Yes yes, I have returned home. Our trip to Las Vegas and Los Angeles was nice, but it's good to be home with leaves that are starting to change colors and a bit of a coolness in the air. Plus, I am ready to start regular baking again and have some ideas in my head for adorable sweets.
This morning I awoke to a rather empty kitchen, since we had used up or gotten rid of all our dairy and produce before we left. We were all quite hungry for breakfast, so I began searching for very simple baking recipes that could be eaten in the morning without much guilt. I came across one for a coffee cake, or kuchen, that I could throw together quickly, so I messed up my very clean kitchen and made us all a very sweet breakfast.

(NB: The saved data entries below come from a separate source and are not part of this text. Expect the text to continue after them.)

Nb -5.404 6.202 10.747
Nb -2.316 6.202 10.747
Nb -13.123 -1.224 11.765
Nb -10.036 -1.224 11.765
Nb -6.948 -1.224 11.765
Nb -3.86 -1.224 11.765
Nb -13.123 3.741 11.765
Nb -10.036 3.741 11.765
Nb -6.948 3.741 11.765
Nb -3.86 3.74 11.765
Nb -0.772 3.74 11.765
Nb -0.772 8.705 11.765
C -14.667 0.051 12.623
C -11.579 0.051 12.623
C -8.492 0.051 12.623
C -5.404 0.051 12.623
C -2.316 0.051 12.623
C -14.667 5.015 12.623
C -11.579 5.015 12.623
C -8.492 5.015 12.623
C -5.404 5.015 12.623
C -2.316 5.015 12.623
Nb -13.123 -3.644 13.489
Nb -13.123 1.32 13.489
Nb -10.036 1.32 13.489
Nb -6.948 1.32 13.489
Nb -3.86 1.32 13.489
Nb -0.772 1.32 13.489
Nb -10.036 6.284 13.489
Nb -6.948 6.284 13.489
Nb -3.86 6.284 13.489
Nb -0.772 6.284 13.489
Nb -14.667 -1.162 14.51
Nb -11.579 -1.162 14.51
Nb -8.492 -1.162 14.51
Nb -5.404 -1.162 14.51
Nb -14.667 3.802 14.51
Nb -11.579 3.802 14.51
Nb -8.492 3.802 14.51
Nb -5.404 3.802 14.51
Nb -2.316 3.802 14.51
Nb -2.316 8.766 14.51
C -13.123 -2.431 15.376
C -10.036 -2.431 15.376
C -13.123 2.533 15.376
C -10.036 2.533 15.376
C -6.948 2.533 15.376
C -3.86 2.533 15.376
C -0.772 2.533 15.376
C -6.948 7.497 15.376
C -3.86 7.497 15.376
C -0.772 7.497 15.376
Nb -14.667 -3.706 16.234
Nb -11.579 -3.706 16.234
Nb -14.667 1.258 16.234
Nb -11.579 1.258 16.234
Nb -8.492 1.258 16.234
Nb -5.404 1.258 16.234
Nb -2.316 1.258 16.234
Nb -8.492 6.222 16.234
Nb -5.404 6.223 16.234
Nb -2.316 6.223 16.234
Nb -13.124 -1.27 17.256
Nb -10.036 -1.27 17.256
Nb -6.948 -1.27 17.256
Nb -13.124 3.694 17.256
Nb -10.036 3.694 17.256
Nb -6.948 3.694 17.256
Nb -3.86 3.694 17.256
Nb -0.772 3.694 17.256
Nb -3.86 8.658 17.256
Nb -0.772 8.658 17.256
C -14.669 -2.53 18.109
C -11.581 -2.53 18.109
C -8.493 -2.53 18.109
C -14.669 2.434 18.109
C -11.581 2.434 18.109
C -8.493 2.434 18.109
C -5.405 2.434 18.109
C -2.317 2.434 18.109
C -5.405 7.399 18.109
C -2.317 7.399 18.109
Nb -13.125 -3.817 18.943
Nb -13.126 1.147 18.943
Nb -10.038 1.147 18.943
Nb -6.95 1.147 18.943
Nb -3.862 1.147 18.943
Nb -0.774 1.147 18.943
Nb -10.038 6.111 18.943
Nb -6.95 6.111 18.943
Nb -3.862 6.111 18.943
Nb -0.774 6.111 18.943
Nb -14.667 -1.348 20.048
Nb -11.579 -1.348 20.047
Nb -8.492 -1.348 20.048
Nb -5.404 -1.348 20.047
Nb -14.668 3.616 20.047
Nb -11.58 3.616 20.048
Nb -8.492 3.616 20.047
Nb -5.404 3.616 20.048
Nb -2.316 3.616 20.048
Nb -2.316 8.58 20.048
C -13.126 -0.102 20.92
C -10.038 -0.102 20.92
C -6.95 -0.102 20.92
C -3.862 -0.102 20.92
C -0.775 -0.102 20.92
C -13.126 4.862 20.92
C -10.038 4.862 20.92
C -6.951 4.863 20.92
C -3.862 4.862 20.92
C -0.775 4.862 20.92
Nb -14.674 -3.79 21.518
Nb -14.674 1.175 21.517
Nb -11.585 1.174 21.518
Nb -8.498 1.175 21.517
Nb -5.41 1.174 21.518
Nb -2.322 1.174 21.517
Nb -11.586 6.139 21.517
Nb -8.498 6.138 21.518
Nb -5.41 6.139 21.517
Nb -2.322 6.138 21.518

Relaxed point defects in AgAu2O15Sc6Ga3 (Cmc21)

Each is one defect in a periodic cell, named by the atoms that it adds and removes. Nearby atoms may have rearranged, and its site needn't be the most stable one. Unless it was free, the lattice is the bulk crystal's, which may come from another functional.

Au in place of one Ag atom (Ag15Au33Ga48O240Sc96, charge +1, atomic moments summing to 0.9 μB), relaxed in r2SCAN:
432
Lattice="9.7895 11.3045 0 9.7895 -11.3045 0 0 0 -23.925" pbc="T T T"
O 9.791 -11.235 -21.891
O 8.212 -8.503 -21.892
O 11.368 -8.503 -21.892
O 6.472 -5.679 -21.894
O 13.108 -5.68 -21.894
O 8.213 -2.854 -21.894
O 11.368 -2.854 -21.894
O 3.325 -0.029 -21.895
O 6.475 -0.029 -21.893
O 13.105 -0.029 -21.893
O 16.255 -0.028 -21.894
O 8.212 2.797 -21.894
O 11.368 2.797 -21.894
O 6.472 5.621 -21.894
O 13.108 5.621 -21.894
O 8.208 8.442 -21.894
O 11.372 8.442 -21.893
O 9.791 -5.581 -21.835
O 4.898 -2.758 -21.834
O 14.684 -2.758 -21.834
O 9.791 0.069 -21.835
O 4.896 2.894 -21.834
O 14.687 2.894 -21.834
O 9.791 5.721 -21.834
Sc 8.171 -6.581 -20.98
Sc 11.412 -6.581 -20.978
Sc 3.28 -3.762 -20.978
Sc 6.516 -3.758 -20.975
Sc 13.066 -3.758 -20.977
Sc 16.302 -3.762 -20.976
Sc 1.633 -0.94 -20.993
Sc 8.174 -0.932 -20.977
Sc 11.409 -0.932 -20.975
Sc 17.949 -0.94 -20.997
Sc 3.277 1.893 -20.98
Sc 6.516 1.894 -20.975
Sc 13.067 1.894 -20.977
Sc 16.305 1.894 -20.977
Sc 8.172 4.719 -20.977
Sc 11.41 4.719 -20.975
Sc 9.791 -9.42 -20.704
Sc 9.792 -3.782 -20.695
Sc 4.9 -0.957 -20.696
Sc 14.682 -0.957 -20.696
Sc 9.792 1.869 -20.695
Sc 4.897 4.694 -20.695
Sc 14.686 4.694 -20.695
Sc 9.791 7.522 -20.698
O 6.623 -7.575 -19.883
O 12.959 -7.576 -19.884
O 9.79 -7.456 -19.888
O 8.065 -4.749 -19.882
O 11.517 -4.748 -19.882
O 4.896 -4.63 -19.884
O 14.684 -4.629 -19.885
O 3.168 -1.922 -19.888
O 6.623 -1.922 -19.882
O 12.958 -1.923 -19.882
O 16.414 -1.92 -19.889
O 9.79 -1.802 -19.884
O 1.714 0.895 -19.899
O 8.065 0.903 -19.881
O 11.517 0.904 -19.881
O 17.868 0.894 -19.9
O 4.895 1.024 -19.886
O 14.685 1.024 -19.886
O 6.623 3.73 -19.882
O 12.959 3.728 -19.882
O 9.79 3.849 -19.884
O 8.065 6.554 -19.884
O 11.517 6.555 -19.883
O 9.79 9.517 -19.904
O 9.791 -9.426 -18.186
O 9.792 -3.776 -18.176
O 4.897 -0.951 -18.178
O 14.686 -0.951 -18.179
O 9.791 1.876 -18.176
O 4.896 4.701 -18.177
O 14.687 4.701 -18.177
O 9.792 7.534 -18.186
Ga 9.791 9.42 -17.955
Ga 6.536 -7.535 -17.939
Ga 9.791 -7.541 -17.941
Ga 13.047 -7.535 -17.939
Ga 4.897 -4.717 -17.94
Ga 8.153 -4.707 -17.937
Ga 11.43 -4.707 -17.937
Ga 14.686 -4.717 -17.94
Ga 3.259 -1.882 -17.941
Ga 6.535 -1.882 -17.936
Ga 9.791 -1.889 -17.939
Ga 13.048 -1.882 -17.937
Ga 16.324 -1.882 -17.941
Ga 1.637 0.943 -17.949
Ga 4.896 0.936 -17.942
Ga 8.153 0.945 -17.937
Ga 11.43 0.945 -17.936
Ga 14.687 0.936 -17.942
Ga 17.945 0.943 -17.95
Ga 6.535 3.771 -17.937
Ga 9.791 3.763 -17.94
Ga 13.047 3.771 -17.937
Ga 8.154 6.598 -17.94
Ga 11.429 6.598 -17.939
O 8.167 -6.591 -17.804
O 11.416 -6.591 -17.807
O 3.272 -3.764 -17.805
O 6.521 -3.765 -17.804
O 13.061 -3.765 -17.802
O 16.311 -3.764 -17.809
O 1.628 -0.939 -17.816
O 8.167 -0.938 -17.801
O 11.416 -0.938 -17.804
O 17.955 -0.939 -17.812
O 3.268 1.885 -17.812
O 6.521 1.887 -17.805
O 13.062 1.887 -17.802
O 16.315 1.885 -17.815
O 8.167 4.715 -17.803
O 11.416 4.715 -17.805
O 9.791 -7.648 -15.997
O 4.896 -4.822 -15.995
O 14.687 -4.822 -15.996
O 8.228 -4.658 -15.993
O 11.352 -4.66 -15.993
O 9.792 -1.996 -15.995
O 3.333 -1.831 -15.997
O 6.457 -1.833 -15.993
O 13.124 -1.831 -15.993
O 16.248 -1.832 -15.997
O 4.895 0.831 -15.998
O 14.688 0.831 -15.998
O 1.562 0.992 -16.002
O 8.228 0.995 -15.993
O 11.352 0.994 -15.993
O 18.019 0.994 -16.002
O 9.791 3.657 -15.995
O 3.334 3.819 -15.996
O 6.457 3.82 -15.994
O 13.123 3.821 -15.994
O 16.247 3.818 -15.995
O 8.229 6.648 -15.996
O 11.351 6.647 -15.996
O 9.792 9.31 -16.005
Sc 8.174 -6.59 -15.095
Sc 11.409 -6.59 -15.093
Sc 3.279 -3.763 -15.096
Sc 6.513 -3.763 -15.092
Sc 13.07 -3.763 -15.095
Sc 16.304 -3.763 -15.094
Sc 1.618 -0.937 -15.097
Sc 8.174 -0.937 -15.095
Sc 11.409 -0.937 -15.092
Sc 17.965 -0.937 -15.1
Sc 3.278 1.888 -15.097
Sc 6.513 1.889 -15.093
Sc 13.07 1.889 -15.095
Sc 16.305 1.888 -15.095
Sc 8.175 4.716 -15.096
Sc 11.408 4.716 -15.093
Sc 9.791 -9.44 -14.839
Sc 9.791 -3.787 -14.833
Sc 4.895 -0.96 -14.835
Sc 14.687 -0.96 -14.835
Sc 9.791 1.866 -14.834
Sc 4.897 4.691 -14.834
Sc 14.686 4.691 -14.834
Sc 9.791 7.521 -14.838
O 4.894 -2.893 -14.05
O 14.686 -2.893 -14.051
O 9.79 -0.068 -14.05
O 4.893 2.758 -14.051
O 14.686 2.757 -14.051
O 9.79 5.587 -14.051
O 9.79 11.236 -14.053
O 8.106 -8.453 -13.991
O 11.475 -8.453 -13.991
O 9.79 -5.721 -14.05
O 6.582 -5.626 -13.99
O 13 -5.625 -13.99
O 8.105 -2.798 -13.99
O 11.477 -2.799 -13.99
O 3.208 0.028 -13.991
O 6.581 0.027 -13.99
O 13.001 0.028 -13.99
O 16.374 0.027 -13.991
O 8.105 2.855 -13.99
O 11.477 2.854 -13.99
O 6.582 5.68 -13.99
O 13 5.681 -13.991
O 8.106 8.508 -13.992
O 11.476 8.507 -13.991
Au 8.162 -8.455 -11.962
Au 11.419 -8.453 -11.962
Ag 9.786 -5.773 -11.962
Au 6.526 -5.625 -11.962
Au 13.055 -5.628 -11.962
Ag 4.889 -2.945 -11.962
Ag 14.682 -2.945 -11.963
Au 8.16 -2.801 -11.962
Au 11.422 -2.798 -11.962
Ag 9.786 -0.12 -11.963
Au 3.263 0.025 -11.962
Au 6.524 0.028 -11.962
Au 13.056 0.026 -11.962
Au 16.318 0.028 -11.963
Ag 4.89 2.706 -11.963
Ag 14.682 2.706 -11.963
Au 8.16 2.852 -11.962
Au 11.421 2.855 -11.963
Ag 9.785 5.534 -11.963
Au 6.527 5.682 -11.962
Au 13.055 5.679 -11.962
Au 8.161 8.506 -11.963
Au 11.419 8.508 -11.963
Ag 9.786 11.185 -11.963
O 8.212 -8.453 -9.93
O 11.365 -8.453 -9.93
O 9.787 -5.724 -9.872
O 6.472 -5.625 -9.931
O 13.105 -5.625 -9.931
O 4.891 -2.895 -9.871
O 14.684 -2.895 -9.871
O 8.21 -2.799 -9.931
O 11.367 -2.799 -9.931
O 9.787 -0.07 -9.872
O 3.314 0.027 -9.93
O 6.47 0.027 -9.931
O 13.107 0.027 -9.931
O 16.263 0.027 -9.931
O 4.892 2.756 -9.872
O 14.683 2.756 -9.872
O 8.21 2.854 -9.931
O 11.367 2.854 -9.932
O 9.787 5.584 -9.872
O 6.472 5.681 -9.931
O 13.105 5.681 -9.931
O 8.212 8.507 -9.93
O 11.366 8.507 -9.931
O 9.787 11.234 -9.87
Sc 8.169 -4.722 -9.013
Sc 11.406 -4.722 -9.015
Sc 3.272 -1.894 -9.011
Sc 6.511 -1.896 -9.015
Sc 13.064 -1.896 -9.013
Sc 16.303 -1.894 -9.014
Sc 1.616 0.93 -9.012
Sc 8.168 0.931 -9.014
Sc 11.407 0.931 -9.016
Sc 17.959 0.93 -9.01
Sc 3.273 3.757 -9.013
Sc 6.511 3.757 -9.016
Sc 13.064 3.757 -9.014
Sc 16.302 3.757 -9.016
Sc 8.169 6.584 -9.013
Sc 11.406 6.584 -9.015
Sc 9.787 -7.525 -8.733
Sc 4.892 -4.696 -8.734
Sc 14.682 -4.696 -8.734
Sc 9.787 -1.871 -8.735
Sc 4.892 0.955 -8.734
Sc 14.683 0.955 -8.734
Sc 9.787 3.782 -8.735
Sc 9.787 9.435 -8.731
O 9.788 -9.505 -7.915
O 8.063 -6.558 -7.918
O 11.512 -6.557 -7.918
O 9.789 -3.852 -7.922
O 6.619 -3.731 -7.92
O 12.956 -3.731 -7.92
O 4.892 -1.026 -7.92
O 14.685 -1.026 -7.92
O 1.723 -0.903 -7.913
O 8.061 -0.905 -7.92
O 11.514 -0.904 -7.92
O 17.852 -0.904 -7.913
O 9.788 1.801 -7.923
O 3.166 1.921 -7.918
O 6.618 1.922 -7.92
O 12.957 1.921 -7.92
O 16.409 1.922 -7.918
O 4.893 4.628 -7.922
O 14.684 4.628 -7.922
O 8.061 4.748 -7.92
O 11.514 4.749 -7.92
O 9.788 7.454 -7.919
O 6.62 7.576 -7.917
O 12.955 7.575 -7.917
O 9.787 -7.533 -6.206
O 4.891 -4.703 -6.213
O 14.683 -4.703 -6.213
O 9.787 -1.878 -6.214
O 4.892 0.949 -6.212
O 14.682 0.949 -6.212
O 9.787 3.774 -6.214
O 9.787 9.426 -6.207
Ga 9.787 -9.419 -5.97
Ga 8.149 -6.599 -5.974
Ga 11.425 -6.599 -5.974
Ga 6.53 -3.772 -5.976
Ga 9.787 -3.765 -5.979
Ga 13.044 -3.772 -5.976
Ga 1.631 -0.944 -5.965
Ga 4.89 -0.938 -5.977
Ga 8.148 -0.946 -5.976
Ga 11.426 -0.947 -5.977
Ga 14.684 -0.938 -5.977
Ga 17.942 -0.944 -5.966
Ga 3.255 1.881 -5.974
Ga 6.53 1.88 -5.976
Ga 9.787 1.887 -5.98
Ga 13.043 1.88 -5.976
Ga 16.319 1.881 -5.975
Ga 4.892 4.715 -5.979
Ga 8.149 4.706 -5.976
Ga 11.425 4.706 -5.976
Ga 14.681 4.715 -5.979
Ga 6.532 7.534 -5.974
Ga 9.787 7.54 -5.975
Ga 13.042 7.534 -5.974
O 8.162 -4.716 -5.841
O 11.412 -4.716 -5.839
O 3.262 -1.886 -5.832
O 6.516 -1.889 -5.839
O 13.058 -1.889 -5.842
O 16.312 -1.887 -5.83
O 1.624 0.938 -5.828
O 8.162 0.937 -5.842
O 11.412 0.937 -5.84
O 17.95 0.938 -5.831
O 3.268 3.763 -5.84
O 6.517 3.763 -5.839
O 13.057 3.763 -5.842
O 16.306 3.763 -5.838
O 8.163 6.589 -5.838
O 11.411 6.589 -5.836
O 9.787 -9.325 -4.019
O 8.227 -6.648 -4.03
O 11.349 -6.649 -4.03
O 3.332 -3.821 -4.031
O 6.455 -3.823 -4.032
O 13.121 -3.821 -4.032
O 16.244 -3.822 -4.031
O 9.787 -3.657 -4.034
O 1.546 -0.988 -4.015
O 8.227 -0.996 -4.032
O 11.349 -0.997 -4.032
O 18.03 -0.987 -4.016
O 4.893 -0.831 -4.032
O 14.681 -0.831 -4.033
O 3.331 1.831 -4.027
O 6.455 1.829 -4.031
O 13.121 1.83 -4.032
O 16.245 1.83 -4.028
O 9.787 1.994 -4.034
O 8.227 4.655 -4.032
O 11.349 4.654 -4.032
O 4.893 4.822 -4.033
O 14.681 4.822 -4.034
O 9.787 7.65 -4.028
Sc 8.171 -4.716 -3.133
Sc 11.404 -4.716 -3.135
Sc 3.275 -1.889 -3.131
Sc 6.51 -1.891 -3.134
Sc 13.064 -1.891 -3.133
Sc 16.299 -1.889 -3.134
Sc 1.628 0.943 -3.126
Sc 8.171 0.935 -3.133
Sc 11.403 0.935 -3.135
Sc 17.945 0.943 -3.125
Sc 3.277 3.765 -3.13
Sc 6.51 3.761 -3.134
Sc 13.064 3.761 -3.133
Sc 16.297 3.765 -3.133
Sc 8.169 6.584 -3.133
Sc 11.405 6.584 -3.135
Sc 9.787 -7.52 -2.869
Sc 4.892 -4.692 -2.872
Sc 14.682 -4.692 -2.872
Sc 9.787 -1.867 -2.872
Sc 4.897 0.959 -2.869
Sc 14.677 0.959 -2.87
Sc 9.787 3.783 -2.872
Sc 9.787 9.423 -2.852
O 9.788 -5.586 -2.088
O 4.893 -2.759 -2.089
O 14.684 -2.758 -2.089
O 9.788 0.066 -2.088
O 4.895 2.894 -2.088
O 14.682 2.894 -2.088
O 9.788 5.717 -2.089
O 9.788 -11.236 -2.033
O 8.098 -8.504 -2.029
O 11.476 -8.504 -2.028
O 6.578 -5.68 -2.028
O 12.997 -5.68 -2.028
O 8.102 -2.856 -2.028
O 11.473 -2.856 -2.028
O 3.211 -0.028 -2.031
O 6.581 -0.031 -2.028
O 12.993 -0.03 -2.028
O 16.363 -0.028 -2.031
O 8.101 2.796 -2.028
O 11.474 2.796 -2.028
O 6.578 5.621 -2.028
O 12.997 5.622 -2.028
O 8.097 8.442 -2.029
O 11.478 8.442 -2.029
Au 9.788 -11.24 -0.001
Au 8.154 -8.498 0.001
Au 11.422 -8.498 0.001
Au 6.523 -5.68 0
Au 13.052 -5.684 0
Ag 9.794 -5.536 -0.001
Au 8.157 -2.857 0
Au 11.419 -2.854 0
Ag 4.897 -2.706 0
Ag 14.689 -2.705 -0.001
Au 3.276 -0.026 -0.002
Au 6.524 -0.029 0.001
Au 13.051 -0.031 0.001
Au 16.301 -0.026 -0.002
Ag 9.793 0.12 -0.001
Au 8.157 2.795 0
Au 11.419 2.798 0
Ag 4.896 2.946 0
Ag 14.691 2.945 0
Au 6.522 5.623 0
Au 13.054 5.62 0
Ag 9.794 5.771 0
Au 8.147 8.434 0
Au 11.429 8.434 0

O 7.138 3.935 19.824
O 1.926 7.428 19.797
O 0.743 2.189 21.371
O 5.993 2.191 21.375
O 0.748 5.692 21.374
O 5.997 5.689 21.374
O 0.746 9.193 21.374
O 5.996 9.192 21.376
O 3.271 2.191 21.573
O 8.522 2.19 21.571
O 3.275 5.689 21.572
O 8.524 5.69 21.569
O 3.274 9.191 21.572
O 8.523 9.19 21.578
Hf 2.161 0.439 21.857
Hf 7.411 0.44 21.86
Hf 2.161 3.94 21.858
Hf 7.41 3.94 21.858
Hf 2.163 7.44 21.858
Hf 7.412 7.44 21.86
Hf 4.746 2.19 22.962
Hf 9.998 2.189 22.959
Hf 4.749 5.688 22.961
Hf 9.997 5.689 22.959
Hf 4.748 9.19 22.961
Hf 10 9.189 22.962
O 0.796 0.441 23.331
O 6.044 0.442 23.333
O 0.793 3.939 23.329
O 6.044 3.939 23.331
O 0.795 7.441 23.33
O 6.045 7.438 23.332
O 3.603 0.44 23.384
O 8.854 0.442 23.386
O 3.602 3.941 23.387
O 8.852 3.94 23.382
O 3.604 7.441 23.383
O 8.854 7.437 23.386

A slab (Al2Gd6Hf24O108Si24), relaxed in r2SCAN:
164
Lattice="10.5 0 0 0 10.5 0 0 0 30" pbc="T T F"
O 7.376 3.233 5.391
O 6.539 0.26 5.799
Si 7.037 1.801 6.176
O 9.09 5.178 6.291
O 6.461 5.6 6.345
Si 7.638 4.477 6.432
O 8.537 1.467 6.704
O 4.227 7.091 6.805
O 10.352 9.984 6.761
O 5.668 2.308 6.916
O 6.605 8.215 6.864
O 0.634 2.072 6.984
O 10.481 7.232 7.019
Si 6.073 9.755 7.016
Si 5.798 6.813 7.174
O 4.453 9.65 7.153
Si 9.944 0.983 7.29
O 2.06 8.692 7.286
O 3.15 3.108 7.381
O 0.946 4.693 7.393
Si 10.15 5.696 7.416
Si 0.469 8.68 7.536
Si 3.575 8.362 7.622
Si 1.544 3.213 7.722
O 7.687 3.846 7.93
Si 4.573 2.698 8.042
O 6.627 10.364 8.431
O 5.784 6.479 8.781
O 9.738 0.863 8.891
O 9.519 5.755 8.91
O 4.537 1.378 8.998
O 5.279 3.87 8.956
O 0.088 8.867 9.118
O 3.736 7.984 9.211
O 1.504 2.949 9.31
Si 6.876 3.673 9.314
Si 5.978 0.838 9.563
O 6.96 2.114 9.803
Si 4.572 6.751 9.894
Si 10.377 10.268 9.903
O 1.302 0.484 10.39
O 7.699 4.59 10.396
Si 9.065 5.553 10.447
O 3.502 5.697 10.475
Si 1.264 2.148 10.692
O 5.773 0.135 11.003
O 8.588 7.036 10.979
O 9.409 9.734 11.082
O 5.383 7.432 11.151
O 10.384 5.098 11.253
O 10.348 2.105 11.57
O 2.335 2.876 11.705
Si 9.239 8.243 11.808
Gd 1.875 5.596 12.028
O 0.228 7.845 12.34
O 3.051 7.565 12.419
Si 4.65 7.759 12.528
Si 5.455 0.217 12.572
O 8.189 8.648 13.012
O 4.719 9.34 12.989
O 4.496 1.433 13.055
Si 0.007 1.576 13.109
O 1.537 0.852 13.187
Al 2.864 2.115 13.209
Gd 1.738 9.105 13.173
O 6.854 0.434 13.448
O 9.558 0.322 13.601
O 5.295 6.917 13.721
Si 8.162 9.999 13.893
O 4.955 4.245 14.14
O 10.457 2.715 14.19
Si 5.778 5.593 14.498
O 2.06 6.086 14.454
O 2.556 2.887 14.716
O 7.372 5.435 14.652
Gd 5.847 2.309 15.042
O 1.197 8.598 15.245
O 8.163 9.703 15.473
Al 0.958 2.486 15.638
Si 1.472 7.026 15.639
O 5.141 0.317 15.907
Gd 3.397 4.62 16.098
O 5.377 5.808 16.11
O 0.023 6.442 16.184
O 1.75 0.897 16.287
O 7.164 3.196 16.519
Gd 10.286 10.109 16.514
O 9.936 1.744 16.571
O 4.465 2.775 16.64
O 1.167 3.997 16.596
Hf 7.358 5.394 16.703
O 2.468 6.881 16.946
Hf 3.617 1.048 17.036
Si 0.123 5.118 17.123
Gd 6.45 9.348 17.08
O 9.159 4.485 17.172
O 7.479 7.265 17.481
Hf 8.492 2.437 17.764
O 7.709 0.459 17.941
O 4.066 10.131 18.334
O 3.464 4.868 18.56
O 0.567 5.598 18.615
O 0.191 10.259 18.639
O 2.843 2.119 18.694
O 7.032 5.071 18.663
Hf 2.595 6.641 18.999
O 10.113 2.886 19.108
O 6.687 8.926 19.314
Hf 1.126 1.504 19.366
O 4.171 7.676 19.528
O 7.561 2.317 19.608
Hf 7.313 7.032 19.556
O 1.725 8.254 19.916
Hf 7.194 0.29 19.991
O 9.104 7.804 19.986
Hf 3.355 3.707 20.154
Hf 3.684 9.461 20.171
Hf 0.136 4.458 20.283
Hf 10.469 9.12 20.331
O 5.138 3.082 20.445
Hf 6.803 4.055 20.364
O 1.898 0.198 20.696
O 1.546 2.947 20.698
O 8.813 5.207 20.701
O 1.992 5.471 20.7
O 5.887 5.865 20.744
O 5.31 0.2 20.753
O 9.03 0.165 20.756
O 0.166 4.285 22.377
O 3.66 4.285 22.376
O 7.162 4.29 22.371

The cake can also be topped with fresh fruit of your choice in addition or instead of the honey glaze (although I wouldn't leave it out- it's delicious)
Quick Coffee Cake or Kuchen: altered from The Joy of Baking
For cake batter
1 1/2 cups sifted all-purpose flour
1/4 teaspoon salt
2 teaspoons double-acting baking powder
1/4 cup butter, softened
1/2 cup sugar
2/3 cup regular or soy milk
1/2 teaspoon vanilla extract
For honey glaze
1/2 cup sugar
1/4 cup regular or soy milk
1 unbeaten egg white
1/4 cup honey
1/2 cup crushed nutmeats
1/2 teaspoon cardamom
Preheat oven to 375 degrees F. Grease a 9" square or round pan.
Sift together flour, salt, and baking powder. With an electric mixer, cream together butter and sugar. Beat in the 1 egg, milk, and vanilla extract. Add the sifted ingredients to the butter mixture and stir until smooth. Spread into prepared pan.
To prepare honey glaze: Cream the sugar and butter, blend in the egg white, and add the rest of the ingredients.
Spread glaze over unbaked cake batter. Bake for 25 minutes. Let cool for 10 minutes and then turn onto a plate and let cool.